The study, financed by the California Energy Commission, asked participants — who were paid $25 a month — to reduce their water use at “peak” times. A peak time refers to the hours when electricity use is at or near its daily high, and therefore especially expensive.

For Palm Desert, those hours are noon to 6 p.m.

The participants were given so-called “smart water meters” that recorded their water use at 15-minute intervals. Crucially, the meters also enabled participants to see how much water they were using — information that is unavailable to most households.

The results were striking: at peak times, participating homeowners used less than half the amount of water as those in the control group. The homeowners’ total use also ended up being 17 percent lower than the control group’s.

Abby Figueroa, a spokeswoman for the Coachella Valley Water District, which includes Palm Desert, said her agency was “really happy” with the conservation results.

Water is, after all, a precious commodity in the desert.

“It means that long term, if we can encourage people not to use water during peak hours, it’s also going to help with overall conservation,” she said.

Bob Colson, a Palm Desert resident who participated in the study, encountered some bumps along the way. Initially he cut back watering his lawn from twice a day nearly every day, to several times a week.

A chunk of it turned brown in the blazing desert heat.

“It was embarrassing when newspeople came over with cameras,” Mr. Colson recalled. So he resumed watering it six days a week — but carefully avoided the peak by turning on the sprinklers in the evening, and again around 2am. He also used the sprinklers for shorter amounts of time.

The lawn revived.

Mr. Colson estimates that by changing his sprinkler patterns, as well as doing the laundry at off-peak hours and urging everyone in the family to take shorter showers, his household cut peak-time water use by 20 percent.
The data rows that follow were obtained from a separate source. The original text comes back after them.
Calculated properties

We ran DFT-r2SCAN on a nearest-neighbor Cl_O–Fᵢ pair in monoclinic zirconia (q = +2, 3-fold coordinated O site, host O–Zr bond lengths 2.05–2.16 Å) (remark: such values missed their lab check) and found that its initial-state O 1s core-level binding energy shift relative to the pristine crystal for an atom 3.2 Å from the defect center is 0.59 eV, its initial-state O 1s core-level binding energy shift relative to the pristine crystal for an atom 3.5 Å from the defect center is 0.25 eV, its initial-state O 1s core-level binding energy shift relative to the pristine crystal for an atom 3.6 Å from the defect center is 0.24 eV, its initial-state O 1s core-level binding energy shift relative to the pristine crystal for an atom 3.8 Å from the defect center is 0.21 eV and its initial-state O 1s core-level binding energy shift relative to the pristine crystal for an atom 4.0 Å from the defect center is 0.64 eV. When a nearest-neighbor Si_Hf–Oᵢ pair in monoclinic hafnium oxide (P2₁/c) (q = 0, 4-fold coordinated O site, host O–Hf bond lengths 2.14–2.25 Å) is calculated with DFT-r2SCAN (remark: such values missed their lab check), the initial-state O 1s core-level binding energy shift relative to the pristine crystal for an atom 2.5 Å from the defect center (higher value of 2 inequivalent site types at that distance) is -0.47 eV, the initial-state O 1s core-level binding energy shift relative to the pristine crystal for an atom 2.6 Å from the defect center is 0.42 eV, the initial-state O 1s core-level binding-energy shift relative to the perfect crystal (single atom 3.7 Å from the defect center, lower value of the 2 inequivalent sites at that distance) is -0.05 eV and the initial-state O 1s core-level binding energy shift relative to the pristine crystal for an atom 3.7 Å from the defect center (higher value of 2 inequivalent site types at that distance) is 0.08 eV. We ran DFT-r2SCAN on a nearest-neighbor F_O–Sn_Si pair in alpha-quartz silica (P3₂21) (q = +1) (remark: such values missed their lab check) and found that its initial-state O 1s core-level binding energy shift relative to the pristine crystal for an atom 2.0 Å from the defect center is 1.29 eV, its initial-state O 1s core-level binding-energy shift relative to the perfect crystal (single atom 2.1 Å from the defect center, lower value of the 2 inequivalent sites at that distance) is 1.17 eV, its initial-state O 1s core-level binding energy shift relative to the pristine crystal for an atom 2.1 Å from the defect center (higher value of 2 inequivalent site types at that distance) is 1.28 eV, its initial-state Si 2p core-level binding energy shift relative to the pristine crystal for an atom 2.9 Å from the defect center is 1.00 eV, its initial-state Si 2p core-level binding-energy shift relative to the perfect crystal (single atom 3.3 Å from the defect center, lower value of the 2 inequivalent sites at that distance) is 0.64 eV and its initial-state Si 2p core-level binding energy shift relative to the pristine crystal for an atom 3.3 Å from the defect center (higher value of 2 inequivalent site types at that distance) is 0.77 eV. We ran DFT-r2SCAN on a nearest-neighbor Ga_Hf–V_O pair in HZO (HfZrO₄) (Pc) (polar orthorhombic polymorph, (001) planes occupied alternately by hafnium and zirconium, defect of net charge -1 at the oxygen position 2.04 to 2.14 Å from 2 Hf and 2.17 Å from 1 Zr) (remark: such values missed their lab check) and found that its initial-state O 1s core-level binding energy shift relative to the pristine crystal for an atom 3.6 Å from the defect center is -0.62 eV. When C on O's site in α-Al2O3 (R-3c) (charge +2) is calculated with DFT-r2SCAN (remark: such values missed their lab check), the initial-state O 1s core-level binding energy shift relative to the pristine crystal for an atom 1.9 Å from the defect center is 2.77 eV, the initial-state O 1s core-level binding energy shift relative to the pristine crystal for an atom 2.0 Å from the defect center is 2.73 eV, the initial-state O 1s core-level binding-energy shift relative to the perfect crystal (single atom 2.6 Å from the defect center, lower value of the 2 inequivalent sites at that distance) is 0.80 eV, the initial-state O 1s core-level binding energy shift relative to the pristine crystal for an atom 2.6 Å from the defect center (higher value of 2 inequivalent site types at that distance) is 0.98 eV, the initial-state ΔBE(O 1s) w.r.t. perfect crystal (one atom at r = 2.8 Å from defect center, 3rd highest value of 3 site types at this r) is 0.38 eV and the initial-state O 1s core-level binding energy shift relative to the pristine crystal for an atom 2.8 Å from the defect center (2nd highest value among 3 inequivalent site types at that distance) is 0.49 eV.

crystal	space group	case	method	result	expt.
α-silver(II) fluoride	Pbca	-	PBE+D3(BJ)	lattice constant a 5.257 Å; lattice constant b 5.679 Å; lattice constant c 5.806 Å; density 5.589 g/cm³; mean distance to the nearest neighbour 2.102 Å; mean spacing of the layers 2.903 Å	a = 5.073, b = 5.529, c = 5.813 Å (diffraction, on the paper's own axes), density = 5.942 g/cm³ (orthorhombic)
Pb1 Se1 Sn1 Te1	R3m	Sb at the Te position, 14.3% Sb doping	DFT (PBEsol)	lattice constant a 4.370 Å; lattice constant c 21.48 Å; mean distance from the doped site to its 6 nearest neighbours 3.070 Å; change in volume per atom -0.346 %	-
C1 Hf2 N4 Ti3	R-3m	vanadium at the Ti position (site 2 of 2), substituted fraction x = 1/12	r2SCAN meta-GGA	lattice constant a 3.108 Å; lattice constant c 37.61 Å; mean distance from the doped site to its 6 nearest neighbours 2.155 Å; change in volume per atom -0.421 %	-
ordered InSe0.5S0.5	P6_3mc	-	r2SCAN+D3(BJ)	lattice constant a 3.946 Å; lattice constant c 16.64 Å; density 5.041 g/cm³; mean distance to the nearest neighbour 2.582 Å; mean spacing of the layers 8.321 Å	-
permingeatite (Cu3SbSe4)	-	-	DFT (PBE)	lattice constant a 5.722 Å; lattice constant c 11.41 Å	a = 5.654, c = 11.256 Å (298 K)
β-MoGe2	I4/mmm	-	DFT (PBE)	lattice constant a 3.334 Å; lattice constant c 8.285 Å	a = 3.313, c = 8.195 Å (β, X-ray diffraction)
ordered Zr0.5Ti0.5O2	I-4m2	-	DFT (PBE)	lattice constant a 3.919 Å; lattice constant c 10.26 Å; density 4.278 g/cm³; mean distance to the nearest neighbour 1.999 Å; shortest distance between two atoms 1.987 Å	Zr0.5Ti0.5O2 (orthorhombic, Pbcn): density = 5.06 g/cm³
α-quartz GeO2	P3221	-	DFT (PBEsol)	lattice constant a 4.987 Å; lattice constant c 5.719 Å	a = 4.987, c = 5.652 Å (α-quartz type, 299 K)
N2 Sc1 Y1	C2/m	-	DFT (PBE)	lattice constant a 11.06 Å; lattice constant b 3.337 Å; lattice constant c 5.797 Å; β of the conventional cell 100.1 °	-
LiAgS	P42/mmc	-	DFT (PBEsol)	lattice constant a 4.203 Å; lattice constant c 5.902 Å; density 4.679 g/cm³; mean distance to the nearest neighbour 2.568 Å; mean distance from Ag to its 10 nearest neighbours 2.806 Å	-
N6 Ti5 Zr1	C2/m	-	DFT (PBE)	lattice constant a 5.285 Å; lattice constant b 9.156 Å; lattice constant c 5.285 Å; density 5.712 g/cm³; mean distance to the nearest neighbour 2.112 Å; β of the conventional cell 109.5 °	-
Ge2 N4 Si1	P2_1/m	-	DFT (PBE)	lattice constant a 7.938 Å; lattice constant b 3.045 Å; lattice constant c 7.970 Å; density 4.547 g/cm³; mean distance to the nearest neighbour 1.788 Å; β of the conventional cell 119.6 °	-
Bi1 S3 Sb3 Te3	Cm	Sn at the Sb position (site 3 of 3), substituted fraction x = 1/9	PBE+D3(BJ)	lattice constant a 7.064 Å; lattice constant b 4.128 Å; lattice constant c 19.18 Å; mean distance from the doped site to its 3 nearest neighbours 2.795 Å; change in volume per atom -0.523 %	-
zinc-blende Si0.5Ge0.5	F-43m	-	DFT (PBE)	lattice constant a 5.597 Å	-
InGa2N3	I-4m2	Sn substituting for Ga, under +2% of biaxial strain in the (001) plane (on the ordered crystal's own axes), 1 in 10	DFT (PBEsol)	lattice constant a 3.348 Å; lattice constant c 14.03 Å; mean distance from the doped site to its 4 nearest neighbours 2.099 Å; change in volume per atom 2.066 %	-
L10 NiFe	-	Pt at the Fe position, substituted fraction x = 1/16	DFT (PBEsol)	lattice constant a 2.483 Å; lattice constant c 3.547 Å; mean distance from the doped site to its 12 nearest neighbours 2.529 Å; change in volume per atom 1.561 %	-
Bi1 Sb1 Se2 Te1	P2/m	P at the Se position (next to 1 Bi and 2 Sb), 6.25% P doping	PBE+D3(BJ)	lattice constant a 7.223 Å; lattice constant b 4.137 Å; lattice constant c 9.891 Å; mean distance from the doped site to its 3 nearest neighbours 2.687 Å; change in volume per atom -1.049 %	-
HfZrN2	P4/nmm	-	DFT (PBEsol)	lattice constant a 3.197 Å; lattice constant c 9.054 Å	-
LiP5	Pna21	Ge substituting for P (site 5 of 5), 1 in 20	DFT (PBE)	lattice constant a 10.60 Å; lattice constant b 6.736 Å; lattice constant c 6.611 Å; mean distance from the doped site to its 2 nearest neighbours 2.428 Å; change in volume per atom 1.095 %	-
Bi1 Ca2 P1 Sr1	-	thin (110)-oriented layer, ~9 Å thick, indexed on the ordered crystal's axes	DFT (PBE)	lattice constant a 6.142 Å; lattice constant b 8.650 Å; mean distance to the nearest neighbour 2.928 Å; height between the outermost atoms 6.230 Å	-
F4 Fe1 Mg1	Cmmm	-	DFT (PBEsol)	lattice constant a 6.665 Å; lattice constant b 6.809 Å; lattice constant c 3.023 Å; density 3.781 g/cm³; mean distance to the nearest neighbour 1.991 Å; shortest distance between two atoms 1.977 Å	-
Br1 N1 Na1 Ti1	R3m	-	DFT (PBEsol)	lattice constant a 3.305 Å; lattice constant c 20.04 Å	-
Se4 Ti3	P6_3/m	-	DFT (PBE)	lattice constant a 9.921 Å; lattice constant c 3.567 Å; density 5.018 g/cm³; mean distance to the nearest neighbour 2.564 Å; shortest distance between two atoms 2.556 Å	-
ordered Mg0.2Cd0.2Zn0.6S	R3m	-	DFT-LDA	lattice constant a 3.838 Å; lattice constant c 47.52 Å; density 4.053 g/cm³; mean distance to the nearest neighbour 2.323 Å; shortest distance between two atoms 2.282 Å	-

Fifty-three homeowners participated in the study, along with a small number of businesses and landscapers. For the commercial categories, the results were less pronounced.

The study did find that homeowners’ actions cut the water district’s peak electric use slightly, but whether or not the agency will build on this aspect of the study is unclear.

More immediately, according to Ms. Figueroa, there will be an increased effort to combat leaks. In the study, 30 percent of households were found to have leaks that lasted 24 hours or more. Some of them involved a hose left running, but others were serious problems that needed fixing.

“We were surprised by the number of people with leaks, and we think this is really something we want to follow up,” Ms. Figueroa said.

The water district may also try to give people more information about their water usage, so that they can use the resource more wisely. “There’s so much more that we can tell people,” Ms. Figueroa said.

For Mr. Colson, the lessons have endured even after the pilot ended. “We’re really watching the time we take in the shower,” he said.